Controlled moisture in food production

Published 2013-03-20 in 

This is an article from the customers magazine The Dewpoint, download the PDF here

The slaughterhouse industry uses thousands of litres of water every day for cleaning its premises. This water has to go somewhere, but without risking product contamination.

Strict hygiene control is a must when food is handled. And this includes keeping tabs on moisture.
There are huge amounts of water in the slaughterhouse environment. The premises are ventilated with outdoor air, and additional water vapour is brought in during the humid summer months. A temperature of 1°C to 9°C is often maintained on slaughterhouse premises. When hot, moist outdoor air meets the cold air or cold surfaces on the premises, relative humidity is increased. A certain amount of moisture evaporates from the bodies of the animals and staff. This causes huge amounts of vapour and condensation on machines, ceilings and floors. Apart from the fact that the moisture increases the risk of contamination, it also makes the floors slippery. Drops of condensation from ceilings are of course unacceptable in environments in which foods are produced.

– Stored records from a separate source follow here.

Compound & Symmetry & Case & Theory & Bulk modulus [GPa] & experiment \\
\hline
zincblende HgSe & F-43m, No. 216 & - & revTPSS & 46 & bulk modulus = 53.8 GPa \\
ZrSiS & P4/nmm & - & RPBE & 116 & bulk modulus = 141 GPa (tetragonal PbFCl-type, high-pressure synchrotron XRD) \\
hcp Ho & - & - & rev-vdW-DF2 & 44 & bulk modulus = 42 GPa (hcp, equation of state fit) \\
TbPO4 & I4_1/amd, No. 141 & - & PBEsol, Reuss's bound at 300 K, on the crystal relaxed again in that & 139 & - \\
SnNb2C MAX phase & P6_3/mmc, No. 194 & - & DFT (r2SCAN) & 170 & bulk modulus = 180 GPa (MAX phase) \\
alpha-WC & - & - & MS2 & 413 & bulk modulus = 384 GPa (WC type) \\
hexagonal MnHoO3 & P6_3cm, No. 185 & - & DFT (LDA) & 185 & - \\
H-phase Ti2CS & - & - & rev-vdW-DF2 & 187 & bulk modulus = 191 GPa (powder, synchrotron X-ray diffraction in a diamond anvil cell to 47 GPa) \\
Bi2Ge3O9 & P6_3/m, No. 176 & - & vdW-DF2 & 45 & - \\
WB4 & P6_3/mmc, No. 194 & - & optB88-vdW & 289 & WB4 (hexagonal hP10, P63/mmc): bulk modulus = 262.5 GPa (single crystal, 295 K, single-crystal X-ray diffraction under pressure to 54 GPa) \\
rock-salt SmTe & Fm-3m & 4f electrons in the valence & PBEsol+U & 37 & bulk modulus = 40 GPa (cubic) \\
beta-GaS & P6_3/mmc, No. 194 & - & vdW-DF3-opt2 & 35 & bulk modulus = 37 GPa \\
fluorapatite (Ca5P3O12F) & - & - & revPBE, Reuss's bound, as under hydrostatic pressure & 67 & bulk modulus = 94 GPa (fluorapatite, mineral, ultrasonic) \\
half-Heusler TiCoSb & F-43m & - & DFT-PBEsol & 157 & - \\
cubic PbF2 & - & - & DFT (r2SCAN) & 77 & bulk modulus = 60.7 GPa (β) \\
PbFeO(BO3) & Pnma & - & DFT (r2SCAN) & 69 & - \\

DFT results

Within PBEsol+DMFT, TiPt$_2$SSe$_5$ in Cm is found to have a maximum long-time d-shell magnetic moment in the paramagnetic phase of 0.000 Bohr magnetons and a largest instantaneous d-shell moment m$_{inst}$ of 1.470 Bohr magnetons.
Within HSE06, Cu$_2$CdSiS$_2$Se$_2$ in C2 is found to have a theoretical band gap E$_g$ of 1.89 eV.
Experimentally, C8H12Cl4N4O2V2 (P-1) at ambient pressure has a volume of 13.76 Å³/atom (120 K, diffraction). C$_8$H$_{12}$Cl$_4$N$_4$O$_2$V$_2$ in P$\bar{1}$ (at 2 GPa) was studied in r²SCAN+D3(BJ), where its atomic volume equals 11.3 Å³ per atom.
Within PBEsol, Ga$_3$Al$_5$PAs$_7$ in R3m (at 3 GPa) is found to have a theoretical band gap E$_g$ of 1.09 eV.
As measured, unstrained Nb3B4 (Immm) has a volume of 10.97 Å³/atom (diffraction). Within PET-OMat-S (machine-learned potential), Nb$_3$B$_4$ in Immm (+1% biaxial strain in the (100) plane) is found to have an atomic volume of 10.8 Å³ per atom.
Within r2SCAN, TiPt$_2$Al$_4$ in R$\bar{3}$m (+0.75% biaxial strain in the (11-20) plane) is found to have an atomic volume of 15.9 Å³ per atom.
Pb2CdBr6 in P-31m (-0.5% uniaxial strain along [11-20]) was studied in r²SCAN+rVV10, where its theoretical direct gap E$_g$,dir equals 3.172 eV.
Within PET-MAD-S 1.6 (machine-learned potential), ScB$_3$N$_4$ in P$\bar{4}$3m is found to have a G$_H$ of 90.67 GPa, an E$_{Hill}$ of 243.2 GPa, an elastic stiffness constant C$_{11}$ of 399.9 GPa, an elastic stiffness constant C$_{12}$ of 182.7 GPa, an elastic stiffness constant C$_{44}$ of 80.37 GPa and a Poisson's ratio (Hill) of 0.341.
Sb$_6$S$_4$Se$_2$Te$_3$ in Cm was studied in r²SCAN+D3(BJ), where its effective mass of electrons equals 0.29 mₑ.
FeCoPd$_6$ in P4/mmm (at 5 GPa) was studied in PBEsol, where its mean density of states in a window of roughly ±0.2 eV centred on E$_F$ equals 1.290 states/eV per atom, its spin polarization near the Fermi level equals -60.83 % and its largest atomic spin magnetic moment equals 3.241 Bohr magnetons.
NaLiTiF$_6$ in P312 was studied in PBEsol, where its atomic volume equals 11.5 Å³ per atom.
CaLaNi$_4$Ge$_4$ in P4/mmm was studied in MACE-MPA-0 (machine-learned potential), where its B$_0$ equals 89 GPa.
Within PET-OMat-S (machine-learned potential), Pd$_4$AgAu$_2$ in C2/c is found to have an atomic volume of 16.3 Å³ per atom.
La$_2$PdAuO$_6$ in R$\bar{3}$ was studied in r2SCAN, where its mass per unit volume equals 8.364 g cm⁻³, its mean nearest-neighbour distance equals 2.130 Å, its unit-cell parameter a equals 5.907 Å, its c-axis lattice parameter equals 13.35 Å and its Au-site bond length averaged over the 6 nearest neighbours equals 2.184 Å.
Within revTPSS, FePdP in P4/nmm is found to have a reflectivity R(λ = 589 nm) of 47.07 %, a 589 nm refractive index of 3.335, an optical extinction coefficient at a wavelength of 589 nm of 2.532, a 193 nm refractive index of 2.033 and an optical extinction coefficient at a wavelength of 193 nm of 1.569.
SnAu$_2$F$_8$ in P$\bar{1}$ was studied in HSE06+D3(BJ), where its theoretical band gap E$_g$ equals 2.99 eV.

Computed values

orthorhombic BaCaZr$_2$O$_6$ (Imm2), under +4.5% shear between [001] and [010] by DFT-LDA → computed band gap 3.6 eV
AlB7N8 (Cmm2) by HSE06@PBE → computed band gap 5.3 eV
KNaPbN2 (P-4m2), +1.5% uniaxial strain along [110] by WC → computed band gap 0.0 eV
trigonal CdZn$_2$S$_2$Se (P3m1), using the MgZn$_2$S$_2$Se cell parameters by DFT (PBEsol) → computed band gap 1.3 eV
tetragonal InGaPAs (P-4m2), biaxially strained by -0.75% in the (001) plane by DFT (PBEsol) → computed band gap 0.4 eV
trigonal InBNP (P3m1) by rSCAN (remark: doubtful: so small a gap may close between the k-points) → computed band gap 0.1 eV
rhombohedral PbCdSe$_2$ (R3m), at 4 GPa by PBEsol+D3(BJ) → computed band gap 0.6 eV
rhombohedral BaPbS$_2$ (R-3m), uniaxially strained by -3% along [11-20] by GW (G0W0@PBE) → computed band gap 2.5 eV
orthorhombic barium titanate (C222$_1$), biaxially strained by +0.8% in the (001) plane by DFT (PBEsol) → computed band gap 2.0 eV [measured: unstrained BaTiO3 (perovskite, P4mm): band gap 3.3 eV (approximate)]
rock-salt LiCl (Fm-3m) by PBE0 → computed band gap 8.7 eV [measured: band gap 9.5 eV (rock-salt, approximate)]
rhombohedral VTaC$_2$ (R-3m) by optB86b-vdW → computed band gap 0.0 eV
monoclinic TaPtTe$_4$ (P2/m), at 6 GPa by PBE+D3(BJ) → computed band gap 0.0 eV
monoclinic MgZn$_2$O$_3$ (Cc), -4.5% axial strain along [001] at fixed cross-section by DFT (PBEsol) → computed band gap 1.6 eV [measured: MgZn2O3 (alloy, P63mc): band gap 3.99 eV (film, optical transmission)]
rhombohedral B$_4$AlNAs$_4$ (R3m) by PBEsol+D3(BJ) → computed band gap 0.6 eV
trigonal CuAl$_5$ (P-3m1), uniaxially strained by -3% along [0001] by DFT-LDA → computed band gap 0.0 eV
SnSi4C5 (R3m) by revPBE → computed band gap 1.1 eV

Simulation summary

We ran transition-state theory on CCSD(T)//PBE0-D3(BJ) on the gas-phase reaction SiH3(NHMe) → SiH2 + MeNH2 (remark: not checked against measurements) and found that its log10 k∞ (s⁻¹) at 200 °C is -19.2, its log10 k∞ (s⁻¹) at 300 °C is -13.6 and its log10 k∞ (s⁻¹) at 400 °C is -9.6.

When the gas-phase reaction Zr(tBu)(OMe)3 → ZrH(OMe)3 + Me2C=CH2 is calculated with transition-state theory on ωB97M(2)//PBE0-D3(BJ) (remark: not checked against measurements), the log10 k∞ (s⁻¹) at 200 °C is -2.8, the log10 k∞ (s⁻¹) at 300 °C is 0.0 and the log10 k∞ (s⁻¹) at 400 °C is 2.0.

We ran transition-state theory on ωB97M(2)//PBE0-D3(BJ) on the gas-phase reaction Cu(OMe) → CuH + HCHO (remark: not checked against measurements) and found that its log10 k∞ (s⁻¹) at 200 °C is 0.8, its log10 k∞ (s⁻¹) at 300 °C is 2.9 and its log10 k∞ (s⁻¹) at 400 °C is 4.4.

We ran transition-state theory on r2SCAN-D4//PBE0-D3(BJ) on the gas-phase reaction Pb(NEtMe)2 → PbH(NEtMe) + MeN=CHMe (remark: not checked against measurements) and found that its log10 k∞ (s⁻¹) at 200 °C is 1.9, its log10 k∞ (s⁻¹) at 300 °C is 3.9 and its log10 k∞ (s⁻¹) at 400 °C is 5.4.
Computed values

- an O vacancy near the interface of amorphous HfO2 on amorphous Al2O3, 1.7 Å into the amorphous HfO2 from interface 2, at a site bonded to 1 Al + 2 Hf: HISS (remark: one site in one model; the glass itself may hold the carrier; not converged with the cell's size; the same calculation in HSE06 missed its lab check) 0/-1 trap level above the valence band edge of amorphous HfO$_{2}$ 5.49 eV
- oxygen interstitial close to the amorphous HfO$_{2}$/amorphous SiO$_{2}$ interface, 2.2 Å into the amorphous SiO2 from interface 2, bonded to 1 O + 1 Si at charge 0, bonded to 1 Hf + 1 Si at charge -2: HISS (remark: one site in one model; a metastable level in HSE06; includes a wider rearrangement of the stack; the defect moves or rebonds away from this site; not converged with the cell's size; the same calculation in HSE06 missed its lab check) 0/-1 trap level above the valence band edge of amorphous HfO$_{2}$ 2.48 eV, -1/-2 trap level above the valence band edge of amorphous HfO$_{2}$ 1.38 eV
Formula, Space group, Case, Functional, Result
Y5GaSe4, I4/m, -, PET-OMAD-S (machine-learned potential), heat of formation -1.7 eV/atom
Ca2Pt7GaP3, I-4m2, -, DFT-HSE06, DOS near EF (about ±0.4 eV) 0.256 states/eV per atom
Ga₂Te₅, I4/m, "Hg-for-Ga substitution, 1-in-16 replacement", r2SCAN+rVV10, substitution energy 1.4 eV
MgGaAs, C2, "(100) surface, 7.4 Å film", HSE12s, ionisation energy 4.7 eV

First-principles data

La4N2Cl (R-3m, No. 166)
functional: r2SCAN+rVV10
ionisation energy of a free-standing layer: 3.35 eV
work function difference ΔΦ between the two faces of a free-standing layer: 0.00 eV
calculated ΔEg (free-standing 1L − bulk): 0.00 eV
total magnetic moment per area of an isolated single layer: 9.7 μB per nm²
E_exf: 85.5 meV/Å²

AuCs3 (Cmcm, No. 63)
functional: optB86b-vdW
ionisation energy of a free-standing layer: 2.48 eV
work function difference ΔΦ between the two faces of a free-standing layer: 0.00 eV
calculated ΔEg (free-standing 1L − bulk): 0.00 eV
total magnetic moment per area of an isolated single layer: 0 μB per nm²
E_exf: 18.5 meV/Å²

First-principles data

RPBE//rev-vdW-DF2 run on reaction Ti(N(CH3)2)4* → Ti(N(CH3)2)3* + N(CH3)2* on Si-terminated C54-TiSi2(111) precovered with 8.8 Cl per nm², A = 1.82 nm² (remark: the surface itself rearranges; an adsorbed state may be short-lived; only a state on top of the layer, and a chemisorbed one may have been missed; the layer rearranges into a higher form than its reference, and a lower one may exist; may include a further rebuilding of the surface; only an estimate, as no saddle converged; the reactant is unbound in this method, so this means little) finished: activation energy from the adsorbed reactant = 2.20 eV
optB88-vdW//rev-vdW-DF2 run on reaction Ni(iPr-amd)2* → Ni(CH3CH(CH2)NC(CH3)NCH(CH3)CH3)(iPr-amd)* + H* on Al/Ni-terminated NiAl(110), iPr-amd: N,N'-diisopropylacetamidinate (remark: the same calculation in rev-vdW-DF2 missed its lab check) finished: activation energy from the adsorbed reactant = 1.09 eV, transition-state energy referenced to the vapour-phase reactant = -1.27 eV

First-principles data

[r²SCAN] MnCd3O4 (Pmmm): volume = 12.5 Å³ per atom
[GGA-PBEsol] FeCo4Ge3 (P4/mmm): volume = 11.7 Å³ per atom
[GGA-PBEsol] TaMoB2 (Amm2): volume = 10.6 Å³ per atom
[GGA-PBEsol] RbIrS2 (R-3m): volume = 20.4 Å³ per atom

Controlling the level of moisture results in a drier, more consistent climate all year round. It prevents condensation and also considerably reduces drying times on premises which have been cleaned. It also ensures a much improved indoor climate for staff, as a drier chill is perceived to be less troublesome. If the air is dehumidified, there is less of a risk of slipping and the odours are not as strong. But above all, there is less of a risk of potential microbial growth, thereby allowing the quality of the products to be maintained.